Professor publishes book on religion, food
Food is a topic of interest among many on the Hill, but few shy away from the process of eating it and focus instead on studying the rules that govern its consumption. Pulver Family Assistant Professor of Jewish Studies David Freidenreich has been researching religion and food, and how the two work together, for over 10 years, with his research culminating in the summer publication of his latest book, Foreigners and their Food: Constructing Otherness in Jewish, Christian, and Islamic Law.
Freidenreich, who received his bachelor’s degree from Brandeis University and his Ph.D in religion at Columbia University, began the research for his book as his dissertation. The book focuses on food and uses insights surrounding rules regarding its consumption to explain the ways that people think and how they think about each other.
“When you’ve been researching a topic for 10 years and you’re still excited about it you know you’ve found something good,” Freidenreich said.
When describing his research findings, Freidenreich compared them to a school lunchroom. “Middle school cliques govern who you can and can not eat with, similar to religious law: ‘Thou shalt not hang out,’” he said. Jews, Muslims and Christians all have different ways of eating, and who we eat with reflects how we think about “us” and how we think about “them.”
While many believe religious laws surrounding food simply to be ingredient based, Freidenreich explained that the rules also involve who can make the food and who can consume the food.

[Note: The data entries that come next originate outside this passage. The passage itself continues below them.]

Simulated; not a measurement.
{"formula": "Pt4Zn3Al", "space_group": "I4/mmm", "property": "relaxed structure and formation energy", "method": {"name": "r²SCAN", "program": "our DFT code", "known_error": "On alloys and other crystals with few anions or none in our tests, it missed measured formation enthalpies by 0.05 eV per atom and volumes by 1.5% on average. Its competing phases and elements may have used any of our builds. Put on one zero, their energies agreed within 0.13 meV per atom in nine of ten, but about one magnetic run in fifty ended in another state."}, "notes": ["A learned potential took the relaxation's first steps, and DFT finished it. No distortion of lower symmetry was looked for, except any that an order of spins or orbitals brings, so the crystal may be unstable against one.", "The values with spin–orbit coupling rest on a further run, with no atom moved. All the others leave it out. In our tests on six compounds, our DFT code and VASP differed by 0.01 eV per atom on average in the coupling's effect on the formation energy.", "The hull is built from a list of measured and predicted phases of these elements, in the same method. Most of those were relaxed by a learned potential and then loosely by DFT, which in a few left the potential's cell as it was.", "In our tests the cohesive energies of 22 transition metals missed by 0.4 eV per atom on average, and a compound carries its elements' errors in proportion.", "The states at the Fermi level are averaged over about 0.1 eV.", "A label such as Zn1 counts that element's sites, in the structure's order.", "The formation energy is relative to fcc Pt, hcp Zn and fcc Al.", "Our list of phases has no other structure of this formula, so none was compared."], "values": {"formation_energy_eV_per_atom": -0.758, "energy_above_hull_meV_per_atom": 2, "cohesive_energy_eV_per_atom": 4.6, "band_gap_eV": 0.0, "states_at_fermi_level_per_eV_per_atom": 0.19, "unenhanced_sommerfeld_coefficient_mJ_per_K2_per_mol_of_atoms": 0.44, "density_g_per_cm3": 14.69, "volume_Å3_per_atom": 14.17, "magnetic_order": "none", "formation_energy_with_spin_orbit_eV_per_atom": -0.724, "band_gap_with_spin_orbit_eV": 0.0, "states_at_fermi_level_with_spin_orbit_per_eV_per_atom": 0.19, "dimensions_of_bonding": 3, "is_polar": false, "nearest_neighbours_Å": {"Pt–Al": 2.64, "Pt–Zn": 2.64}, "neighbours": {"Pt": "6 Zn (2 at 2.64, 2 at 2.68 and 2 at 2.71 Å), 2 Al at 2.64 Å and 4 Pt at 2.85 Å [cuboctahedron]", "Zn1": "8 Pt at 2.64 Å and 4 Al at 2.85 Å [cuboctahedron]", "Zn2": "8 Pt (4 at 2.68 and 4 at 2.71 Å) and 4 Zn at 2.85 Å [cuboctahedron]", "Al": "8 Pt at 2.64 Å and 4 Zn at 2.85 Å [cuboctahedron]"}, "lowest_mixture_of_other_formulas": [{"formula": "Pt6Zn5Al", "space_group": "Immm", "share_of_atoms": 0.9, "formation_energy_eV_per_atom": -0.721, "structure_is_from": "Alexandria"}, {"formula": "PtAl", "space_group": "P2_13", "share_of_atoms": 0.1, "formation_energy_eV_per_atom": -1.11, "structure_is_from": "the Materials Project"}], "energy_above_that_mixture_meV_per_atom": 2}, "structure": {"cell": {"a": 4.025, "c": 14.002}, "sites": [["Pt", "8g", 0, 0.5, 0.1222], ["Zn", "2a", 0, 0, 0], ["Zn", "4e", 0, 0, 0.2484], ["Al", "2b", 0, 0, 0.5]], "relaxed_in": "r²SCAN", "before_relaxation": {"source": "a calculated one from the Alexandria database", "space_group": "I4/mmm", "cell": {"a": 4.079, "c": 14.039}, "sites": [["Pt", "8g", 0, 0.5, 0.1215], ["Zn", "2a", 0, 0, 0], ["Zn", "4e", 0, 0, 0.2483], ["Al", "2b", 0, 0, 0.5]]}}, "notes_on_the_results": {"notes": ["The relaxed crystal is itself among the listed phases, one from Alexandria.", "No lower state came from starting with parallel spins."]}, "run_times": {"relaxation_and_ground_state": ["The learned potential PET-MAD, first guess at the structure, which DFT may not use (8 atoms): 12 s on 4 vCPUs (AMD EPYC).", "Our DFT code, r²SCAN single point, 5 runs (8 atoms): from 6 s (288 k-points, light settings) to 12 s (800 k-points) on 4 vCPUs (AMD EPYC), summing to 44 s.", "Our DFT code, r²SCAN relaxation (8 atoms, 400 k-points, 5 steps): 15 s on 4 vCPUs (AMD EPYC).", "Our DFT code, r²SCAN relaxation (8 atoms, 800 k-points, 4 steps): 8 s on 16 vCPUs (AMD EPYC).", "Our DFT code, r²SCAN single point with band energies (8 atoms, 400 k-points, bands at 172 k-points): 17 s on 4 vCPUs (AMD EPYC).", "Our DFT code, r²SCAN single point with density of states (8 atoms, 147 k-points, 1,176-point k-mesh for the density of states): 14 s on 4 vCPUs (AMD EPYC).", "Our DFT code, r²SCAN+SOC single point with density of states (8 atoms, 147 k-points, 1,176-point k-mesh for the density of states): 13 s on 16 vCPUs (AMD EPYC).", "Together these used 12 vCPU-minutes."]}}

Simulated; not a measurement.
{"formula": "SrRuF6", "space_group": "P-1", "property": "effective masses", "method": {"name": "r²SCAN without spin–orbit coupling or phonons, as the bare bands' conductivity masses, averaged over each edge's carriers at 300 K", "program": "The DFT code and BoltzTraP2 26.3.1"}, "notes": ["A carrier's mass is the harmonic mean over directions.", "The distance to the next band is the least at one k-point, among the states within 0.1 eV of the edge.", "A density-of-states mass is that of one band with both spins which would hold as many carriers.", "The moments are held in their order, which a real crystal may have lost at 300 K. Another order, even of nearly the same energy, can halve or double a heavy mass.", "Values are capped at 50 mₑ. A heavier mass is only rough, and the interpolation's noise can make it far too light.", "Coordinates of k are in the reciprocal axes of the conventional cell.", "The remaining notes are on the crystal's structure and ground state.", "r²SCAN can choose the wrong magnetic order, or give one to a crystal that really has none."], "caution": "Some of these results are doubtful; see the notes after them.", "values": {"electron_mass_mₑ": 7.0, "electron_masses_by_direction_mₑ": {"at 15° from a": 4.8, "at 20° from [011]": 7.9, "at 22° from [01−1]": 11}, "electron_density_of_states_mass_mₑ": 3.5, "effective_density_of_conduction_states_at_300_K_per_cm3": 1.6e+20, "conduction_bottom_at": "zone-boundary point k = (0.5, −0.5, 0)", "distance_to_the_next_conduction_band_of_its_spin_eV": 0.09, "distance_to_the_conduction_bottom_of_the_other_spin_eV": 1.87, "hole_mass_mₑ": 31, "hole_masses_by_direction_mₑ": {"at 23° from the normal to the ab plane": 24, "at 10° from the normal to the ac plane": 25, "at 14° from a": "over 50"}, "hole_density_of_states_mass_mₑ": 15, "effective_density_of_valence_states_at_300_K_per_cm3": 1.5e+21, "valence_top_at": "zone-boundary point k = (0.5, 0, 0)", "distance_to_the_next_valence_band_of_its_spin_eV": "over 3", "distance_to_the_valence_top_of_the_other_spin_eV": 0.73}, "structure": {"cell": {"a": 4.637, "b": 4.672, "c": 4.894, "alpha": 97.51, "beta": 97.85, "gamma": 98.33}, "sites": [["Sr", "1a", 0, 0, 0], ["Ru", "1h", 0.5, 0.5, 0.5], ["F", "2i", 0.1634, 0.2628, 0.573], ["F", "2i", 0.2541, 0.5612, 0.1649], ["F", "2i", 0.4369, 0.8401, 0.7456]], "relaxed_in": "r²SCAN", "starting_structure": "a calculated one from the Open Quantum Materials Database"}, "ground_state": {"method": "r²SCAN", "program": "dft", "energy_above_hull_meV_per_atom": 0, "magnetic_order": "ferromagnetic", "kind_of_order_is_decided_in_this_method": false}, "notes_on_the_results": {"notes": ["Holes, whose edge lies at the zone-boundary point k = (0.5, 0, 0): 23.7 mₑ at 23° from the normal to the ab plane, 24.6 at 10° from the normal to the ac plane and 80 at 14° from a, with a harmonic mean of 31.4. Their density-of-states mass, that of one band with both spins which would hold as many carriers as all their valleys do, is 15.3 mₑ. At the edge's own wavevector, the next band of its spin lies 3.32 eV lower. Among the states within 0.1 eV of the edge, that vertical distance falls to about 3.10 eV. The other spin's edge lies about 0.73 eV lower.", "The gap of these bands, 0.58 eV, is well under HSE06's, 2.44, so their edges may be other states than the real ones, or have other shapes.", "The remaining notes are on the crystal's structure and ground state.", "The crystal's relaxation began in space group R-3 with 8 atoms in the primitive cell, and didn't keep that symmetry.", "The magnetic order is undecided, since the lowest states are too close to rank with confidence.", "Without a U, the gap in r²SCAN of a compound with moments on an open d shell can be several times too narrow.", "The ground state leaves out spin–orbit coupling, which is strong on Ru, and can change or remove the moments, and with them the order and any gap."], "on_the_method": {"known_error": "We have no test on magnets or on bands as narrow as its electrons' and holes', whose masses depend strongly on the functional, and whose real carriers often hop as small polarons."}}, "run_times": {"this_property": ["r²SCAN single point with band energies, 4 runs (8 atoms, 420 k-points, spin-polarised): from 13 s (bands at 281 k-points) to 23 s (bands at 320 k-points) on 16 vCPUs (AMD EPYC), summing to 74 s.", "BoltzTraP2, band interpolation and Boltzmann transport (8 atoms, 3 bands, 456 irreducible k-points): 7 s on 4 vCPUs (AMD EPYC).", "Together these used 20 vCPU-minutes."]}}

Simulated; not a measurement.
{"formula": "BaAlSn", "space_group": "Pnma", "property": "orbital make-up of the electronic states", "method": {"name": "r²SCAN, with Löwdin's projections of the states", "program": "our DFT code", "known_error": "In our tests on 61 crystals, our DFT code and VASP agreed within 0.05 eV on a centre and 1 point on a share nine times in ten, but another choice of orbitals often changes a share by 10 to 60% of itself, and typically moves a centre by 0.1 eV, or by 0.3 for an early metal's d and 0.7 for a metal's p."}, "notes": ["Our DFT code projects the states on free atoms' orbitals, made orthogonal by Löwdin's method, and our own script averages over energy, so counts and shares are approximate.", "A shell's centre is the mean energy of the middle 80% of its filled states, over all its element's atoms, and its marks are the means around their 10% and 90% points. Its count includes its share of the bonds, so a formally empty shell has one too.", "Energies are from the Fermi level, and states are counted down to −17 eV. A shell may have gaps between its marks, so its centre is a mean and needn't be a level. Weight in a distant band can pull a mark far out, and the centre too.", "Densities of states are of both spins, and are converged to about 5%, except beside narrow peaks and in dips. Those at the Fermi level are averaged over about 0.1 eV, so beside a steep edge they take in its tail.", "The rest of the states lies in shells that aren't named, such as most elements' outer s, or in no orbital, as between the atoms. Most metals' empty p shells aren't projected on, so their neighbours' counts and shares take in part of that weight.", "The empty d shell of Ba is projected on for the shares, and not for the counts.", "The d shell of Ba is wide enough to take in part of the neighbours' states, so its weight at the Fermi level can be too high.", "These states are calculated without spin–orbit coupling, which would split Ba 5p and Sn 5p."], "values": {"filled_shells": {"Ba 5p": {"electrons_per_atom": 6.0, "centre_eV": -14.17, "lower_mark_eV": -14.4, "upper_mark_eV": -13.9}, "Al 3p": {"electrons_per_atom": 2.2, "centre_eV": -2.98, "lower_mark_eV": -8.4, "upper_mark_eV": -0.6}, "Sn 5s": {"electrons_per_atom": 1.5, "centre_eV": -7.34, "lower_mark_eV": -9.1, "upper_mark_eV": -3.5}, "Sn 5p": {"electrons_per_atom": 3.4, "centre_eV": -2.4, "lower_mark_eV": -5.5, "upper_mark_eV": -0.8}}, "states_at_the_fermi_level_per_eV_per_atom": 0.25, "mean_states_per_eV_per_atom_in_ranges_from_the_fermi_level": {"−1.5 to 0 eV": 0.43, "−0.3 to 0 eV": 0.24, "0 to 0.3 eV": 0.3, "0 to 1.5 eV": 0.51}, "shares_at_the_fermi_level_percent": {"Ba 5d": 34, "Al 3p": 24, "Sn 5p": 23, "Sn 5s": 3, "the rest": 15}, "states_at_the_fermi_level_per_eV_per_atom_of_its_element": {"Ba 5d": 0.26, "Al 3p": 0.18, "Sn 5s": 0.025, "Sn 5p": 0.17}}, "structure": {"cell": {"a": 8.094, "b": 4.558, "c": 10.423}, "sites": [["Ba", "4c", 0.0132, 0.25, 0.1964], ["Al", "4c", 0.1316, 0.25, 0.561], ["Sn", "4c", 0.2836, 0.25, 0.9259]], "relaxed_in": "r²SCAN", "starting_structure": "a calculated one from the Alexandria database"}, "ground_state": {"method": "r²SCAN", "program": "our DFT code", "energy_above_hull_meV_per_atom": 64, "magnetic_order": "none"}, "notes_on_the_results": {"notes": ["Within 1.5 eV of the Fermi level the density of states, per eV and atom and averaged over about 0.1 eV, is highest (0.76) at +1.25 eV. Within 1.5 eV of the Fermi level it is lowest (0.23) at −0.10 eV.", "The remaining notes are on the crystal's structure and ground state.", "Another structure of this formula, one from Alexandria in space group P6_3/mmc, lies 55 meV per atom below the crystal."]}, "run_times": {"this_property": ["Our DFT code, r²SCAN single point with density of states, 2 runs (12 atoms, 160 k-points, 840-point k-mesh for the density of states): 45 to 63 s each on 16 vCPUs (Intel Xeon).", "Of these, the runs added for the analysis of the shells (methods run: r²SCAN) used 17 vCPU-minutes.", "Of these, the runs added for the analysis of the Fermi level (methods run: r²SCAN) used 12 vCPU-minutes.", "A calculation may also rest on runs that weren't added for it."]}}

To conduct his research, Freidenreich “gathered laws [regarding food] from Spain to Persia, the Bible to the Middle Ages and from Hebrew, Arabic and Latin languages.” He then examined what the similarities and differences were between them, and used that information to piece together the main question his book sought to answer—what are the authors of these texts thinking, and how do these laws about food in Jewish, Christian and Muslim cultures construct a more broad relationship between these religions? The result is a work that explores how Jews, Christians and Muslims perceive themselves through interreligious tolerance and a comparative study of religion.
The success of his most recent publication follows another project he began on campus, Colby’s Maine Jewish History Project, which still continues today. Freidenreich explained that he wanted to work closely with students on campus, but knew that it would be difficult in his specialized field—medieval law work. Meanwhile, when he began to look at Jewish history in Maine, he realized that hardly anything has been published on the subject. “It was such a great opportunity,” he noted, “because the subject matter was so accessible. It hadn’t yet been tapped and there were audience members wanting to better know themselves and those who were here before them.”

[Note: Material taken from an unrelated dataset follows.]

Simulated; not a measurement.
{"formula": "Mg6Pd3Ag", "space_group": "P2_1/m", "property": "relaxed structure and formation energy", "method": {"name": "r²SCAN", "program": "dft", "known_error": "On alloys and other crystals with few anions or none in our tests, it missed measured formation enthalpies by 0.05 eV per atom and volumes by 1.5% on average. Its competing phases and elements may have used any of our builds. Put on one zero, their energies agreed within 0.13 meV per atom in nine of ten, but about one magnetic run in fifty ended in another state."}, "notes": ["A learned potential took the relaxation's first steps, and DFT finished it. No distortion of lower symmetry was looked for, except any that an order of spins or orbitals brings, so the crystal may be unstable against one.", "The hull is built from a list of measured and predicted phases of these elements, in the same method. Most of those were relaxed by a learned potential and then loosely by DFT, which in a few left the potential's cell as it was.", "In our tests the cohesive energies of 22 transition metals missed by 0.4 eV per atom on average, and a compound carries its elements' errors in proportion.", "The states at the Fermi level are averaged over about 0.1 eV.", "A label such as Mg1 counts that element's sites, in the structure's order.", "The formation energy is relative to hcp Mg, fcc Pd (ferromagnetic in r²SCAN, unlike the real metal; the moments lower that metal by about 10 meV per Pd atom) and fcc Ag.", "Our list of phases has no other structure of this formula, so none was compared."], "structure": {"cell": {"a": 8.033, "b": 4.552, "c": 9.704, "beta": 104.62}, "sites": [["Mg", "2e", 0.0344, 0.25, 0.4059], ["Mg", "2e", 0.236, 0.25, 0.9845], ["Mg", "2e", 0.3441, 0.25, 0.2994], ["Mg", "2e", 0.4287, 0.25, 0.6007], ["Mg", "2e", 0.6741, 0.25, 0.2087], ["Mg", "2e", 0.8712, 0.25, 0.8109], ["Pd", "2e", 0.1437, 0.25, 0.6966], ["Pd", "2e", 0.7409, 0.25, 0.5144], ["Pd", "2e", 0.9598, 0.25, 0.1061], ["Ag", "2e", 0.5527, 0.25, 0.8994]], "relaxed_in": "r²SCAN", "before_relaxation": {"source": "a calculated one from the Alexandria database", "space_group": "P2_1/m", "cell": {"a": 8.006, "b": 4.631, "c": 9.811, "beta": 104.92}, "sites": [["Mg", "2e", 0.0336, 0.25, 0.4067], ["Mg", "2e", 0.2361, 0.25, 0.9854], ["Mg", "2e", 0.3438, 0.25, 0.3004], ["Mg", "2e", 0.429, 0.25, 0.6008], ["Mg", "2e", 0.6733, 0.25, 0.2088], ["Mg", "2e", 0.8704, 0.25, 0.8107], ["Pd", "2e", 0.144, 0.25, 0.6973], ["Pd", "2e", 0.7389, 0.25, 0.5156], ["Pd", "2e", 0.9596, 0.25, 0.1062], ["Ag", "2e", 0.5533, 0.25, 0.899]]}}, "values": {"formation_energy_eV_per_atom": -0.481, "energy_above_hull_meV_per_atom": 22, "cohesive_energy_eV_per_atom": 3.02, "band_gap_eV": 0.0, "states_at_fermi_level_per_eV_per_atom": 0.32, "unenhanced_sommerfeld_coefficient_mJ_per_K2_per_mol_of_atoms": 0.76, "density_g_per_cm3": 5.54, "volume_Å3_per_atom": 17.17, "magnetic_order": "none", "dimensions_of_bonding": 3, "is_polar": false, "nearest_neighbours_Å": {"Mg–Pd": 2.67, "Mg–Ag": 2.82, "Mg–Mg": 2.83}, "neighbours": {"Mg1": "7 Pd at 2.73 to 2.89 Å and 7 Mg at 2.93 to 3.31 Å", "Mg2 and Mg5": "4 Pd at 2.70 to 2.88 Å, 3 Ag at 2.87 to 2.94 Å and 6 Mg at 2.96 to 3.28 Å", "Mg3": "8 Mg at 2.83 to 3.00 Å, 4 Pd (2 at 3.09, 1 at 3.18 and 1 at 3.34 Å) and 2 Ag at 3.22 Å", "Mg4": "4 Pd (1 at 2.68, 2 at 2.74 and 1 at 2.84 Å), 1 Ag at 2.82 Å and 6 Mg at 2.83 to 3.25 Å", "Mg6": "5 Pd at 2.67 to 2.80 Å, 7 Mg at 2.90 to 3.31 Å and 1 Ag at 2.90 Å", "Pd1": "8 Mg at 2.68 to 2.74 Å [cube]", "Pd2": "11 Mg at 2.74 to 3.34 Å and 3 Pd (1 at 3.27 and 2 at 3.35 Å)", "Pd3": "9 Mg (8 at 2.67 to 2.82 and 1 at 3.18 Å)", "Ag": "10 Mg at 2.82 to 3.22 Å and 2 Ag at 3.25 Å"}, "shortest_distances_of_other_pairs_Å": {"Pd–Pd": 3.22, "Pd–Ag": 3.38}, "lowest_mixture_of_other_formulas": [{"formula": "Mg2Pd", "space_group": "Fd-3m", "share_of_atoms": 0.6, "formation_energy_eV_per_atom": -0.528, "structure_is_from": "the Materials Project"}, {"formula": "Mg3PdAg2", "space_group": "P4/mmm", "share_of_atoms": 0.257, "formation_energy_eV_per_atom": -0.381, "structure_is_from": "Alexandria"}, {"formula": "Mg5Pd4Ag", "space_group": "P4/mmm", "share_of_atoms": 0.143, "formation_energy_eV_per_atom": -0.617, "structure_is_from": "Alexandria"}], "energy_above_that_mixture_meV_per_atom": 22}, "notes_on_the_results": {"notes": ["No lower state came from starting with parallel spins."]}, "run_times": {"relaxation_and_ground_state": ["The learned potential PET-MAD, first guess at the structure, which DFT may not use (20 atoms): 10 s on 4 vCPUs (AMD EPYC).", "r²SCAN single point (20 atoms, 30 k-points, spin-polarised): 48 s on 4 vCPUs (Intel Xeon).", "r²SCAN single point, 4 runs (20 atoms): from 8 s (96 k-points, light settings) to 28 s (96 k-points, spin-polarised, light settings) on 16 vCPUs, summing to 64 s.", "r²SCAN relaxation, 2 runs (20 atoms, 5 steps): 17 s (120 k-points) and 26 s (270 k-points) on 16 vCPUs (AMD EPYC).", "r²SCAN single point with band energies (20 atoms, 140 k-points, bands at 195 k-points): 28 s on 16 vCPUs (AMD EPYC).", "Together these used 40 vCPU-minutes."]}}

Through an intense and interactive JanPlan course on the subject, Freidenreich and several students began collecting information through oral stories and boxes stored in local attics processing, analyzing and interpreting this data based on its context and then giving it back to the community. This led to the creation of the website, “Jews in Maine” (web.colby.edu/jewsinmaine), on which the work College students as well as community members produced is collected and read in one location by all citizens.
Freidenreich notes that not all of the students on the team are Jewish—“at least half of the research team is not Jewish. They are also Mainers and more, one student this past year was an international student from China who just wanted to learn more about Maine.”
He also felt that students really engaged with the research because it gave them a sense of place in Maine and the knowledge that their work is going to be read by people other than the professor. “Students were able to present work to the community, which is a rare opportunity to engage those around us. I don’t know how many other colleges offer these opportunities.”
Freidenreich, who is also an ordained rabbi from the Jewish Theological Seminary, is currently on sabbatical researching his next book project. For his next book he is hoping to take the findings of his recent book and see if the same rules apply in all conditions, including religious minorities. “In Foreigners and their Food I looked at just one slice of the pie, but now I want to examine the whole pie,” he explained. He will be spending the fall in Maine reading works on the subject, and then will spend the spring in Europe and Israel examining original documents to complete his research.
For those interested in religion and food, be sure to mark your calendars. Freidenreich will be returning to campus on Wednesday, Nov. 30 to present his book and will offer a talk on the subject matter.